* WHAT YOU WILL DO
Using the Black History Month list, answer the following:
(a) Which technique did Christina Jenkins create?
(b) In which state and year did John Mercer Langston pass the bar?
(c) Which president appointed Thurgood Marshall to the U.S. Supreme Court?

#black history facts
BLACK HISTORY MONTH
Feb 1:
Christina Jenkins: the Black woman who created the sew in weave technique. Thank her for y’all inchesssss♀️
Feb 2:
Katherine Johnson: the Black woman who calculated rocket trajectories BY HAND because her boss at NASA Buzz Aldrin trusted no one not even the computers
Feb 3:
John Morton-Finney: a Black man who earned 11 degrees and practice law until he was 106 years old and is believed to be the longest practicing attorney in the US ⚖️
Feb 4:
Haben Girma: the first deaf-blind student to graduate Harvard Law School
Feb 5:
Viola Davis: the first Black woman in history to win an Oscar, Emmy, and Tony
Feb 6:
Otis Boykin: a Black man that owned 26 patents one of which being the invention of the pacemaker that saved a lot of lives even in today’s world
Feb 7:
Mansa Musa: richest man in world history with a fortune of about 4 trillion
Feb 8:
Arsenio Hall: in the 50’s he hosted the first black late-night talk show in history
Feb 9:
Clare Hale: opened up a business caring for children and founded Hale house which is the first care center for infants born addicted to drugs
Feb 10:
Michele Obama: the first First Lady to attend and Ivy League university for undergrad. She graduated from Princeton and Harvard Law ✨
Feb 11:
John Mercer Langston was the first Black man to become a lawyer when he passed the bar in Ohio in 1854. When he was elected to the post of Town Clerk for Brownhelm, Ohio, in 1855 Langston became one of the first African Americans ever elected to public office in America. John Mercer Langston was also the great-uncle of Langston Hughes, famed poet of the Harlem Renaissance.
Feb 12:
While Rosa Parks is credited with helping to spark the civil rights movement when she refused to give up her public bus seat to a white man in Montgomery, Alabama in 1955—inspiring the Montgomery Bus Boycott—the lesser-known Claudette Colvin was arrested nine months prior for not giving up her bus seat to white passengers.
Feb 13:
Thurgood Marshall was the first African American ever appointed to the U.S. Supreme Court. He was appointed by President Lyndon B. Johnson and served on the court from 1967 to 1991.
Feb 14:
Hiram Rhodes Revels was the first African American ever elected to the U.S. Senate. He represented the state of Mississippi from February 1870 to March 1871.
Feb 15:
Madam C.J. Walker was born on a cotton plantation in Louisiana and became wealthy after inventing a line of African American hair care products. She established Madame C.J. Walker Laboratories and was also known for her philanthropy.
Feb 16:
Before Oprah Winfrey and Michael Jordan joined the billionaire’s club, Robert Johnson became the first African American billionaire when he sold the cable station he founded, Black Entertainment Television (BET) in 2001.

* DATA SHOWN
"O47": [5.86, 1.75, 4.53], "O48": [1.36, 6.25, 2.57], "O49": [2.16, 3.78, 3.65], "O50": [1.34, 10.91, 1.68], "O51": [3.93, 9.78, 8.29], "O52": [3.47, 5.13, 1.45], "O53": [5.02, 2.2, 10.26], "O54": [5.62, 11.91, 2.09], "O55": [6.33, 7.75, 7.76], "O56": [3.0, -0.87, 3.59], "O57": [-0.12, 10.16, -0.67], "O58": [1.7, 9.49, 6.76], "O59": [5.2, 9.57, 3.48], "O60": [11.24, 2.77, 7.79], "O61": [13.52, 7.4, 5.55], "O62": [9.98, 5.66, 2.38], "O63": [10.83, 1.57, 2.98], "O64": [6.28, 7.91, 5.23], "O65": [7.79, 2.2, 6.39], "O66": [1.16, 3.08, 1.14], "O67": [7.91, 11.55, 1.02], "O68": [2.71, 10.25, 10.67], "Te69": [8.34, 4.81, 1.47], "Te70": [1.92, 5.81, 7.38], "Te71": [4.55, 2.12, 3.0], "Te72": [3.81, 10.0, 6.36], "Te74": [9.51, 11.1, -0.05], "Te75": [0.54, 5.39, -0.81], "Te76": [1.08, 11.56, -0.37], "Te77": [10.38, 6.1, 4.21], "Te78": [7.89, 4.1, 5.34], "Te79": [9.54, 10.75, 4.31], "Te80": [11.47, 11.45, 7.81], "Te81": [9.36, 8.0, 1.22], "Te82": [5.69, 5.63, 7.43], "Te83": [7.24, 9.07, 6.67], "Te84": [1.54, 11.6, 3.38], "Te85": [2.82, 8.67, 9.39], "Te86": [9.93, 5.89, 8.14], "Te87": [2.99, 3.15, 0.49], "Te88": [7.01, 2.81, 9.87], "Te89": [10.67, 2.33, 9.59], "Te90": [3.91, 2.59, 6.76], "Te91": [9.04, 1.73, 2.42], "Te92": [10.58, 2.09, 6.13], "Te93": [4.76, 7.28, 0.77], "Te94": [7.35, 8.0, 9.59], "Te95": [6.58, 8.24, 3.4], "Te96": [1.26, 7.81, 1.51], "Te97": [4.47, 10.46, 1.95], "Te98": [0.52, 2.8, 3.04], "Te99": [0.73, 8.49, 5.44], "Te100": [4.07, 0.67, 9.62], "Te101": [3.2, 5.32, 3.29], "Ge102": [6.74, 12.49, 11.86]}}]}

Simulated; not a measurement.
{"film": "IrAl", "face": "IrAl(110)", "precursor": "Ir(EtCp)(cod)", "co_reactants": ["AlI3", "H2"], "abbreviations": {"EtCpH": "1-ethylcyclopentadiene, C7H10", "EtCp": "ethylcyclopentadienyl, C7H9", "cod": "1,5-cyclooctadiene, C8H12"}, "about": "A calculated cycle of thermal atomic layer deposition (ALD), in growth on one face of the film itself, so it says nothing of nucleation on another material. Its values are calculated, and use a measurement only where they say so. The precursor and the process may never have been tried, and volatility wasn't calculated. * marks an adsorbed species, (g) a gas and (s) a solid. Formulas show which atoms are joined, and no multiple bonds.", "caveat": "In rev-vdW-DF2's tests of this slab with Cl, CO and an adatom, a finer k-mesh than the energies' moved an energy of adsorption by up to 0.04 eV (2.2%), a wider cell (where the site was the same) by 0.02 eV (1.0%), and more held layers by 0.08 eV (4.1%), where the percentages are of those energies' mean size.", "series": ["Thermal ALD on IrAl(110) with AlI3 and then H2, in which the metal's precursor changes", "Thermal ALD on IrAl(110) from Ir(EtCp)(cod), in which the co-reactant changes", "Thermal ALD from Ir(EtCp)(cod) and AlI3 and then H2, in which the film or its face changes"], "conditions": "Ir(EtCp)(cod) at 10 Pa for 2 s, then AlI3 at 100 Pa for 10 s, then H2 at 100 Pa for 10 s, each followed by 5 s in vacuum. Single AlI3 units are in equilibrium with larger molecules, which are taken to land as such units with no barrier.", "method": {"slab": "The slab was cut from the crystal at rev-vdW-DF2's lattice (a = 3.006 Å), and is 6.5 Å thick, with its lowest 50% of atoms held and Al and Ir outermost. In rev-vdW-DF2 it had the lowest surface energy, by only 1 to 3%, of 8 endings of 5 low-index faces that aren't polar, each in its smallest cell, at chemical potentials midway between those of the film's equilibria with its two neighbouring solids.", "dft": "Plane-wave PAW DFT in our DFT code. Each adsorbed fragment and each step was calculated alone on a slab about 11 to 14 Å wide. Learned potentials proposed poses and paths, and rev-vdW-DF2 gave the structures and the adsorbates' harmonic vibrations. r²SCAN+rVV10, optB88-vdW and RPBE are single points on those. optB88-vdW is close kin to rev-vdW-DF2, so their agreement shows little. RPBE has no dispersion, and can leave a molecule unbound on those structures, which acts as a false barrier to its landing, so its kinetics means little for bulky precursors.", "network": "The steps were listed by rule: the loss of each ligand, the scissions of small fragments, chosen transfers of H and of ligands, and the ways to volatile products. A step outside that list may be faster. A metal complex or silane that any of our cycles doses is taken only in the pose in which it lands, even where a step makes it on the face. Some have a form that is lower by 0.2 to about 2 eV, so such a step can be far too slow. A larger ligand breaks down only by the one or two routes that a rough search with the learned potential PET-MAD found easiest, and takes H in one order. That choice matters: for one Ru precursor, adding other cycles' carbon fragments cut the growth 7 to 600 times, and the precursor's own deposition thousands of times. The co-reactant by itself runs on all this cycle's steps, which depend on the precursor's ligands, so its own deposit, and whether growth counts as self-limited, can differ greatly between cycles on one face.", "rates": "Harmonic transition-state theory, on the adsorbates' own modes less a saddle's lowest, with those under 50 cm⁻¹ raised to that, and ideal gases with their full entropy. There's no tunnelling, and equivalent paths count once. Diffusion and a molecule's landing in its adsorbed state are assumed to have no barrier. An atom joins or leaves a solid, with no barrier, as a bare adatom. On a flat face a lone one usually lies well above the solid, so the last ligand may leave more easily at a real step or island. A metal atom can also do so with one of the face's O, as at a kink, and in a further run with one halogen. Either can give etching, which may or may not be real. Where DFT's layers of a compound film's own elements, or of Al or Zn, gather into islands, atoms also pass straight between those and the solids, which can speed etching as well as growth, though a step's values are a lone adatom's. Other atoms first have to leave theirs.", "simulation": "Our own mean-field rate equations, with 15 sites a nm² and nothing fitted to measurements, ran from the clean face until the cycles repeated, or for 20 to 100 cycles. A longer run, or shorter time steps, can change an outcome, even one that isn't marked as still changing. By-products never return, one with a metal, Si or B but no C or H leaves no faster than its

* ANSWER TO THIS PROBLEM
(a) The sew in weave technique
(b) Ohio, in 1854
(c) Lyndon B. Johnson